Inspiration

Fresh grads and university students always find it difficult to find jobs since they have no experience. There are many jobs available that do not require any experience. However, these jobs are scattered across all kinds of different job portals. Since fresh grads will likely have to apply to many of these jobs to even get an interview, manually going to all these job portals to search can be troublesome.

What it does

JobSpark intends to be that spark to kick start your career! JobSpark It gathers all kinds of jobs that require no experience from more than 10 different job platforms (more to be added soon) from various industries. It then displays all of it in a single page for you to easily apply to each one.

How we built it

The client facing frontend was built in React with Bootstrap. Everytime a user clicks on an industry to view the jobs page, the client will make a request to the backend server built with Node.js and Express. The job listings are retrieved from a MongoDB database. We get the actual job listings from various job portal APIs. We aggregate them for the user.
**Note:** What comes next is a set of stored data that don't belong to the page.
{"compound": "Al2 C3 Zr5", "space_group": "No. 12", "system": "neutral Bᵢ, calculated in a cell of 30 atoms", "method": "PBEsol", "largest displacement of a host atom [Å]": 0.224}
{"compound": "Al3 Cu4", "space_group": "No. 166", "system": "(112̄0) face, 6.7 Å thick film", "method": "r2SCAN", "remark": "doubtful: it includes the strain energy of another functional's geometry", "E_surf [J m-2]": 1.29}
{"compound": "Ni1 Pd1 Si1", "space_group": "No. 38", "system": "(010) face, 22.5 Å thick film", "method": "r2SCAN", "remark": "doubtful: it includes the strain energy of another functional's geometry", "E_surf [J m-2]": 1.64}
{"compound": "FeTeS", "space_group": "P21/c", "system": "(010) surface, 11.8 Å film", "method": "PBE", "remark": "doubtful", "work function Φ [eV]": 4.81}
{"compound": "C1 Hf2 O1", "space_group": "No. 166", "system": "(101̄0) face, 3.7 Å thick film", "method": "PBE", "remark": "doubtful: it includes the strain energy of another functional's geometry", "E_surf [J m-2]": 2.36}
{"compound": "Co2NiSi6", "space_group": "P-3m1", "system": "As substituting for Si (next to 4 Co), 16.7% As", "method": "PBEsol", "average DOS within approximately ±0.4 eV of the Fermi level [states/eV per atom]": 0.214}
{"compound": "Ta", "space_group": "Im-3m", "system": "(110) surface, 13.9 Å film", "method": "WC", "average DOS within approximately ±0.2 eV of the Fermi level [states/eV per atom]": 1.272}
{"compound": "Sn2S3Se", "space_group": "Imm2", "system": "(110) surface, 10.5 Å film", "method": "PBE+D3(BJ)", "remark": "doubtful: it includes the strain energy of another functional's geometry", "E_surf [J m-2]": 0.49}
{"compound": "InGaAlAs3", "space_group": "P3m1", "system": "(11-20) surface, 6.2 Å film", "method": "PBEsol+D3", "CBM depth below vacuum [eV]": 4.76}
{"compound": "Te", "system": "(101̄1)-oriented slab, approximately 10 Å thick", "method": "PBEsol", "a [Å]": 4.323, "cell length b [Å]": 14.06, "⟨dNN⟩ [Å]": 2.887, "thickness between the outermost atoms [Å]": 6.058}
{"compound": "CsGaS₂-mC16", "space_group": "No. 15", "method": "HSE06", "calculated smallest valence-to-conduction band gap at the same k-point [eV]": 4.125}
{"compound": "SiGe3C4", "system": "sheet", "method": "GFN1-xTB (tight binding)", "remark": "doubtful: the cell and its end members may not have kept one structure", "mixing energy relative to isostructural SiC and GeC sheets [meV/atom]": -23.92}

To ensure that we do not overload these APIs for jobs, we cached these job postings in our MongoDB database. This is done by a Python CRON worker that run a CRON schedule once a day and collect the various job postings from the different APIs. It then caches them in the database. Our backend server will run a custom filtering algorithm to filter jobs and only get jobs which do not require any experience. The jobs are also filtered according the industry requested by the user. These jobs are then returned to the client.

Application architecture:

Challenges we ran into

Ran into many incompatibility issues as well styling issues. But we were able to fix them and finish the project.
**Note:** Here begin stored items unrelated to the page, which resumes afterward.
Computed values

* BaMoP2O8 in C2/m, +1.6% biaxial strain in the (001) plane: LDA (remark: doubtful: differences from other cells or methods may come from unequal k-meshes, smearings or other settings) largest atomic spin magnetic moment 1.012 Bohr magnetons [measured: unstrained BaMoP2O8 (monoclinic yavapaiite-type, C2/m): ordered moment 1.42 μB (for Mo, 1.5 K, neutron powder diffraction)]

Calculated properties

[r2SCAN] monoclinic Fe5Co2Ni5 (C2/m): net magnetic moment = 1.79 μB per atom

At the PBEsol on HSE06 bands+SOC level, GeSi5 [P3m1] shows a direction-averaged hole drift mobility at 300 K of 987.0 cm2/V·s, a mobility of holes parallel to the basal plane at T = 300 K of 1153 cm2/V·s, a hole mobility parallel to c at T = 300 K of 654.9 cm2/V·s, a mean in-plane hole mobility at 300 K (plane of strain) of 1153 cm2/V·s and an out-of-plane hole mobility at 300 K (normal to the strain plane) of 654.9 cm2/V·s.
According to PBEsol on HSE06 bands+SOC, B$_{3}$NP$_{2}$ [Imm2, No. 44] (remark: doubtful) has a direction-averaged hole drift mobility at 300 K of 722.1 cm2/V·s and a mean transverse hole mobility μ$_{h}$ (⊥ loading axis, T = 300 K) of 982.8 cm2/V·s.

Accomplishments that we're proud of

The application's design and user interface turned out to be quite visually appealing. Even we were surprised! Also, the architecture that we came up with to prevent from overloading the APIs were also innovative and unique. We went with a slightly more complicated architecture than sticking to a basic architecture that would not have been extensible.

What we learned

We learned the various different technologies that we used in the project.

What's next for JobSpark

Mass applying for multiple job application is something we would like to build for JobSpark.